You should also carry a phone charger as the days can go quickly and, if you’re travelling far from the hotel, you’ll definitely rely on your phone's satellite and Google Map to get back safely. You definitely don’t want to get caught out.
5. Exchange Most Of Your Money In Bali
Surprisingly, there are many places to exchange money in Bali and the exchange rate is far more appealing than the one offered in the UK so change a little bit here to be safe but delay changing the majority of your money until you’ve arrived.

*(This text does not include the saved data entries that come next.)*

DFT results

crystal	case	theory	remark	thermochemical threshold at 0 K [eV]
the gas-phase dissociative electron attachment e⁻ + MoH2Cl3 → MoH2Cl2⁻ + Cl	-	r2SCAN-D4//ωB97X-D3(BJ)	not checked against measurements	1.11
gas-phase dissociative electron attachment e⁻ + SnCl3(NEt2) → SnCl2(NEt2) + Cl⁻	-	ωB97M-V//ωB97X-D3(BJ)	not checked against measurements	-0.25
the gas-phase dissociative electron attachment e⁻ + Ge(OH)(dmap) → Ge(OH)⁻ + dmap	dmap: 1-dimethylamino-2-propoxo	B2GP-PLYP-D3(BJ)//ωB97X-D3(BJ)	not checked against measurements	4.11
the gas-phase dissociative electron attachment e⁻ + SiH2Cl2 → SiHCl2⁻ + H	-	CCSD(T)//ωB97X-D3(BJ)	not checked against measurements	1.57
Co(NO)(N2)⁻ formation from gaseous Co(CO)(NO)(N2) by electron-induced dipolar dissociation with loss of CO⁺	-	ωB97M-V//ωB97X-D3(BJ)	not checked against measurements; spin-contaminated	14.36
process C2F5Cl(g) + e⁻ → C2F5(g) + Cl⁺(g) + 2e⁻	parent molecule: chloropentafluoroethane	ωB97M-V//ωB97X-D3(BJ)	-	16.65
polar dissociation of an isolated TaCl4I molecule to TaCl4⁺ and I⁻ by electron impact	-	r2SCAN-D4//ωB97X-D3(BJ)	not checked against measurements	6.29
process SeO2Cl(g) + e⁻ → SeOCl(g) + O⁺(g) + 2e⁻	-	B2GP-PLYP-D3(BJ)//ωB97X-D3(BJ)	not checked against measurements	16.01
the gas-phase dissociative electron attachment e⁻ + GeClBr3 → GeClBr2⁻ + Br	-	r2SCAN-D4//ωB97X-D3(BJ)	not checked against measurements	-0.68
the gas-phase ion-pair formation e⁻ + InF3 → InF2⁺ + F⁻ + e⁻	-	CCSD(T)//ωB97X-D3(BJ)	not checked against measurements	10.09
gas-phase dissociative electron attachment e⁻ + SnH3(SiMe3) → SnH2(SiMe3) + H⁻	-	PBE0-D3(BJ)//ωB97X-D3(BJ)	not checked against measurements	2.42
gas-phase ion-pair formation e⁻ + CF3COMe → CF3C(O)CH2⁺ (rearranged) + H⁻ + e⁻	parent molecule: 1,1,1-trifluoroacetone	PBE0-D3(BJ)//ωB97X-D3(BJ)	not checked against measurements	13.01
the gas-phase ion-pair formation e⁻ + BiI2 → BiI⁺ + I⁻ + e⁻	-	CCSD(T)//ωB97X-D3(BJ)	not checked against measurements	6.40
the gas-phase dissociative electron attachment e⁻ + HfF4 → HfF3⁻ + F	-	r2SCAN-D4//ωB97X-D3(BJ)	not checked against measurements	5.88
polar dissociation of an isolated POBr3 molecule to PBr3⁺ and O⁻ by electron impact	-	ωB97M-V//ωB97X-D3(BJ)	not checked against measurements	12.93
gas-phase electron-impact dissociative ionization e + PCl2(SH) → PCl(SH)⁺ + Cl + 2e	-	ωB97M-V//ωB97X-D3(BJ)	not checked against measurements	11.14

Q: What does r²SCAN give for substitutional N on the O site (N(O)) (site 1 of 3) in B-tantalum pentoxide (10% N substitution) (remark: doubtful)?
A: The highest spin moment of any atom is 0.544 μ_B.

Task: estimate the EAM (force field) result for Mo5Ti (P2/m, no. 10).
Answer: volume per atom 15.9 Å³/atom

Q: What does PBEsol give for a neutral Cl interstitial in Li2AgCl3 (Immm) (30-atom cell)?
A: The maximum host-atom displacement is 1.159 angstrom.

Task: estimate the PBEsol result for InSc2 (10-10) (P6_3/mmc, no. 194) (film thickness 8.6 Å).
Answer: surface energy γ 1.43 J m⁻²

Task: estimate the PBE result for a neutral Pd vacancy (V(Pd)) (next to 2 Pd, 2 Pt and 6 Si) in NiPd2PtSi4 (Pm, no. 6) (32 atoms per supercell).
Answer: average displacement of first-nearest-neighbor atoms away from the defect site -0.082 angstrom and maximum host-atom displacement 0.255 angstrom

Q: What does optB88-vdW give for NiPtZn2 (Pmmm, no. 47)?
A: The density of states within about 0.2 eV of the Fermi energy is 0.250 states/eV per atom.

Q: What does HSE06@PBE give for a sheet of Ga3Te2S?
A: The theoretical band gap is 2.43 eV.

Q: What does PBE give for substitutional Cu on the Ni site (Cu(Ni)) (site 2 of 2) in MgNi4S8 (R-3m, no. 166) (1 of 8 replaced)?
A: The substitution energy is 0.61 eV.

Task: estimate the revPBE result for Sr3CuFe2O6 (P4/mmm).
Answer: density of states within about 0.4 eV of the Fermi energy 0.394 states/eV per atom, spin polarisation in the vicinity of the Fermi level -63.70 % and highest spin moment of any atom 2.914 μ_B

Q: What does PBEsol give for PdPtS2Se2 (001) (P2_1/c, no. 14) (film thickness 11.2 Å)?
A: The surface energy γ is 0.74 J m⁻².

Task: estimate the WC result for AsB6N5 (P31m, no. 157) (remark: doubtful: it includes the strain energy of another functional's geometry).
Answer: BAs–BN mixing energy (P63mc endmembers as reference) 422.2 meV/atom

Q: What does PBE give for CHf2O (10-10) (R-3m, no. 166) (film thickness 3.8 Å)?
A: The surface energy γ is 2.17 J m⁻².

Q: What does PBE+D3 give for zinc blende aluminum arsenide (110) (F-43m, no. 216) (film thickness 16.1 Å)?
A: The electron affinity (EA) is 4.34 eV.
Measurements on AlAs (F-43m) find an electron affinity of 3.5 eV (300 K).

Task: estimate the HSE06 result for the (010) surface of Sc2Se3 (scandium(III) selenide) (Pnma, no. 62) (film thickness 3.8 Å).
Answer: electron affinity (EA) 3.69 eV

Task: estimate the PBE+D3(BJ) result for substitutional Si on the In site (Si(In)) (4-fold site) in CIn2S (R3m, no. 160) (1 of 26 replaced) (remark: doubtful: it includes the strain energy of another functional's geometry).
Answer: substitution energy 0.17 eV

Task: estimate the PBE result for Al3AsP2 (Pmn2_1, no. 31).
Answer: m_h* (harmonic average over directions) 0.403 m0, G_VRH 44.63 GPa and Young's modulus (Voigt–Reuss–Hill average) 112.3 GPa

Computed values

Co2Ir3Ru (space group P-1) / DFT-PBEsol (remark: not the ground state) / volume per atom 12.8 A^3/atom
CrInCs2I5Cl (space group I4mm) / DFT-r2SCAN (remark: not the ground state) / volume per atom 41.1 A^3/atom
ordered Mo0.5W2.5Si (space group P-4m2) / DFT-HSE06 / volume per atom 14.7 A^3/atom
orthorhombic perovskite ZnGeO3 / rigid-ion Morse (force field) / volume per atom 9.3 A^3/atom
In2Ni4TiZr3Sb2 (space group C2) / DFT-PBEsol / volume per atom 18.2 A^3/atom
In8Cu2AuAg (space group I4/mmm) / HSE12+SOC / volume per atom 22.4 A^3/atom
Pd4RhFe4 (space group I4/mmm) / DFT-PBEsol / volume per atom 13.3 A^3/atom
CoIrTa (space group P6_3/mmc) / DFT-PBEsol / volume per atom 13.6 A^3/atom
Sc4ZrTi3Co8 (space group Pm-3m) / SevenNet-0 (machine-learned potential) / volume per atom 14.7 A^3/atom
Rh12ZrHfSc2 (space group I4/mmm) / PET-OMat-S (machine-learned potential) / volume per atom 15.2 A^3/atom
Ga3Al5P4As4 (space group P1) / DFT-HSE06 / volume per atom 17.4 A^3/atom
Ag8In3 (space group C2/m) / DFT-r2SCAN / volume per atom 18.5 A^3/atom
Mn7As2P2 (space group Amm2) / DFT-r2SCAN / volume per atom 13.6 A^3/atom
RbCs2I3Br6 (space group C2/m) / PET-OMat-S (machine-learned potential) / volume per atom 43.2 A^3/atom
PbTe (space group Cmcm) / DFT-PBEsol / volume per atom 33.9 A^3/atom [lab value: PbTe (Fm-3m): volume 33.73 Å³/atom (diffraction)]
Cu3Au2Ni4 (space group C2/m) / DFT-r2SCAN / volume per atom 12.4 A^3/atom
Rb2KNb3O9 (space group P3m1) / DFT-PBEsol / volume per atom 13.2 A^3/atom
In2Al2SSe3 (space group Pm) / rev-vdW-DF2 / volume per atom 26.4 A^3/atom
Ag2Au5Pd2 (space group C2/m) / PET-OMAD-S (machine-learned potential) / volume per atom 16.3 A^3/atom
FeSbO4 (space group Cmmm) / DFT-r2SCAN / volume per atom 11.1 A^3/atom
CoFe2Mn2 (space group Fmmm) / PET-OMat-S (machine-learned potential) / volume per atom 11.2 A^3/atom
Au3AgMg6Ba (space group Amm2) / PET-OMAD-S (machine-learned potential) / volume per atom 21.5 A^3/atom
Nb2AgCuO6 (space group P2_1) / DFT-r2SCAN / volume per atom 11.6 A^3/atom
Ni8Pt (space group I4/mmm) / DFT-PBEsol / volume per atom 11.0 A^3/atom
Zn2AlBa12 (space group I4/m) / PET-OMAD-S (machine-learned potential) / volume per atom 47.2 A^3/atom
Sn4SbAs3S2Te8 (space group Cm) / rev-vdW-DF2 / volume per atom 28.9 A^3/atom
TlK (space group P6_3/mmc) / DFT-r2SCAN / volume per atom 39.0 A^3/atom
CdRb2Cl2Br2 (space group I4/mmm) / MS1 / volume per atom 34.6 A^3/atom
PtNiSb4 (space group P2/m) / MACE-MPA-0 (machine-learned potential) / volume per atom 23.0 A^3/atom
SnMgSb2 (space group I-42d) / DFT-PBEsol / volume per atom 34.3 A^3/atom
ZrPbO4 (space group I41md) / DFT-HSE06 / volume per atom 13.3 A^3/atom
Ag2Ba2S2Se (space group C2/m) / r2SCAN+D4 / volume per atom 28.2 A^3/atom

6. Buy A Balinese Pay As You Go Sim Card
This is a lifesaver. Not only will it prevent you from overspending on your UK contract and coming home to a shockingly high phone bill but buying a Balinese sim card will give you the freedom to travel far and wide, exploring the island safe in the knowledge that a) you can research the best places to go online in advance; b) you can use Google Map to help you arrive there and return safely; and c) if you get into difficulty, you can contact people to help you and, more importantly, the locate app on your phone, if switched on, will provide them with your exact location so, if you get lost, you won’t have to worry.
Don’t worry about paying for internet and phone calls as it’s unlikely that you will use the phone and, if you do need to, there’s always WhatsApp. You can buy an internet only sim with lots of internet for approx. 150,000rp (approx. £9).